WHAT THE EXERCISE ASKS.
For the records below, print the lines from the line with "PBE | 5×8×4 | 3.6 min on 1 CPU" through the line with "Pt1 0.3526 0.5 0.0625" exactly as written; include both end lines and exclude the rest.

┌────────

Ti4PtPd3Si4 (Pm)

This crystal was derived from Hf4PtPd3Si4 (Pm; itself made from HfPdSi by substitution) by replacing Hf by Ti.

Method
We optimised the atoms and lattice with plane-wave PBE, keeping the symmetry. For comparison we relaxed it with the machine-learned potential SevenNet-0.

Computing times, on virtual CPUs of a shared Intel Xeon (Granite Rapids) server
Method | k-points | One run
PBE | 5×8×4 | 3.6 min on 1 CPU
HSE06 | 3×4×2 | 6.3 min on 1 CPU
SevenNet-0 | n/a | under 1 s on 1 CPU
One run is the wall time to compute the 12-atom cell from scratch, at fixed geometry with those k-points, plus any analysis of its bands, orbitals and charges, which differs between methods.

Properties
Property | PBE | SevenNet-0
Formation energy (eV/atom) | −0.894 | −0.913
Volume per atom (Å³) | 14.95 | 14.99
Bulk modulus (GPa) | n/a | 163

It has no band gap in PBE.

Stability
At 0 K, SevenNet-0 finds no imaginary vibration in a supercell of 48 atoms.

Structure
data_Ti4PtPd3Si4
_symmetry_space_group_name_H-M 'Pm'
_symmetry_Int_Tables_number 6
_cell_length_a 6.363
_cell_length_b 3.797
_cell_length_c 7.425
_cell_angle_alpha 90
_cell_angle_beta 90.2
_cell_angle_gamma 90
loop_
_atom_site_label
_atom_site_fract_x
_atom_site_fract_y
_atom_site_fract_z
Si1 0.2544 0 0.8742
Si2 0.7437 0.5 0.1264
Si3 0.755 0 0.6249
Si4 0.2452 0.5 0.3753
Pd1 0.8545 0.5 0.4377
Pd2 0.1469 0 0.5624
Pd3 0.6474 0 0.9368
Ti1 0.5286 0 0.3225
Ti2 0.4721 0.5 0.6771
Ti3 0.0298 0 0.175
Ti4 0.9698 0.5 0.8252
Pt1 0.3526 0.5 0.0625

└────────
┌────────

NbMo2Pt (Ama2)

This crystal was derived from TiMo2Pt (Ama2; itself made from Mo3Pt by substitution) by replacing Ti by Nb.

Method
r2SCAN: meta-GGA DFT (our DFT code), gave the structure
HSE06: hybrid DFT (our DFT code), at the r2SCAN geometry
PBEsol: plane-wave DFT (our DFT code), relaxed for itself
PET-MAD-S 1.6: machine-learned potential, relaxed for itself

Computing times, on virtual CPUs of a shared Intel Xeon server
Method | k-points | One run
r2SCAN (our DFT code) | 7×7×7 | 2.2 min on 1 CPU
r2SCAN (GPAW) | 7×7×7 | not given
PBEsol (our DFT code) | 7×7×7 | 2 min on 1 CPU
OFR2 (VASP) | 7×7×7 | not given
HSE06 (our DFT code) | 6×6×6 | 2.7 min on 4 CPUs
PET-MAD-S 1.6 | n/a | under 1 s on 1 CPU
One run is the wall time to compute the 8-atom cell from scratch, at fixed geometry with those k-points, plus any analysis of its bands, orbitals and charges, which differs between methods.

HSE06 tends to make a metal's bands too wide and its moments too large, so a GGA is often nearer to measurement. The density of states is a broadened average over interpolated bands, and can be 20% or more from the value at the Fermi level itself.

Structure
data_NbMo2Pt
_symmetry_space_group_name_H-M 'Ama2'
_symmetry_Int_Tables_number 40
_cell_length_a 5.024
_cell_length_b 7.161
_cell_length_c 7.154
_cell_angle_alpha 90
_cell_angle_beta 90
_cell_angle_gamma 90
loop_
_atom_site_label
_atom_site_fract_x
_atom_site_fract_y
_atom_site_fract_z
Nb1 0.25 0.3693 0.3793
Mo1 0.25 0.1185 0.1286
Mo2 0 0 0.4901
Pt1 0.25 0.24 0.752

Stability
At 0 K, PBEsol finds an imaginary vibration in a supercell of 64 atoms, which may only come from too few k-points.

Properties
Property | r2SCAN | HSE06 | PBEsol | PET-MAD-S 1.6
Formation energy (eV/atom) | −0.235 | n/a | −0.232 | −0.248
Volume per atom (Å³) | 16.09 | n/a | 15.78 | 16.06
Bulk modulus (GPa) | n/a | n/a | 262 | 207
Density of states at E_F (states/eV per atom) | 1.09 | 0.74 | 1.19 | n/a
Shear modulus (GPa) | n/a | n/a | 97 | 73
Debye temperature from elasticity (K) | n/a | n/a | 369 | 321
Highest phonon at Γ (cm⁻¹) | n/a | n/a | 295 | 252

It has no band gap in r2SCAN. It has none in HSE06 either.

└────────

ANSWER TO THE EXERCISE.
PBE | 5×8×4 | 3.6 min on 1 CPU
HSE06 | 3×4×2 | 6.3 min on 1 CPU
SevenNet-0 | n/a | under 1 s on 1 CPU
One run is the wall time to compute the 12-atom cell from scratch, at fixed geometry with those k-points, plus any analysis of its bands, orbitals and charges, which differs between methods.

Properties
Property | PBE | SevenNet-0
Formation energy (eV/atom) | −0.894 | −0.913
Volume per atom (Å³) | 14.95 | 14.99
Bulk modulus (GPa) | n/a | 163

It has no band gap in PBE.

Stability
At 0 K, SevenNet-0 finds no imaginary vibration in a supercell of 48 atoms.

Structure
data_Ti4PtPd3Si4
_symmetry_space_group_name_H-M 'Pm'
_symmetry_Int_Tables_number 6
_cell_length_a 6.363
_cell_length_b 3.797
_cell_length_c 7.425
_cell_angle_alpha 90
_cell_angle_beta 90.2
_cell_angle_gamma 90
loop_
_atom_site_label
_atom_site_fract_x
_atom_site_fract_y
_atom_site_fract_z
Si1 0.2544 0 0.8742
Si2 0.7437 0.5 0.1264
Si3 0.755 0 0.6249
Si4 0.2452 0.5 0.3753
Pd1 0.8545 0.5 0.4377
Pd2 0.1469 0 0.5624
Pd3 0.6474 0 0.9368
Ti1 0.5286 0 0.3225
Ti2 0.4721 0.5 0.6771
Ti3 0.0298 0 0.175
Ti4 0.9698 0.5 0.8252
Pt1 0.3526 0.5 0.0625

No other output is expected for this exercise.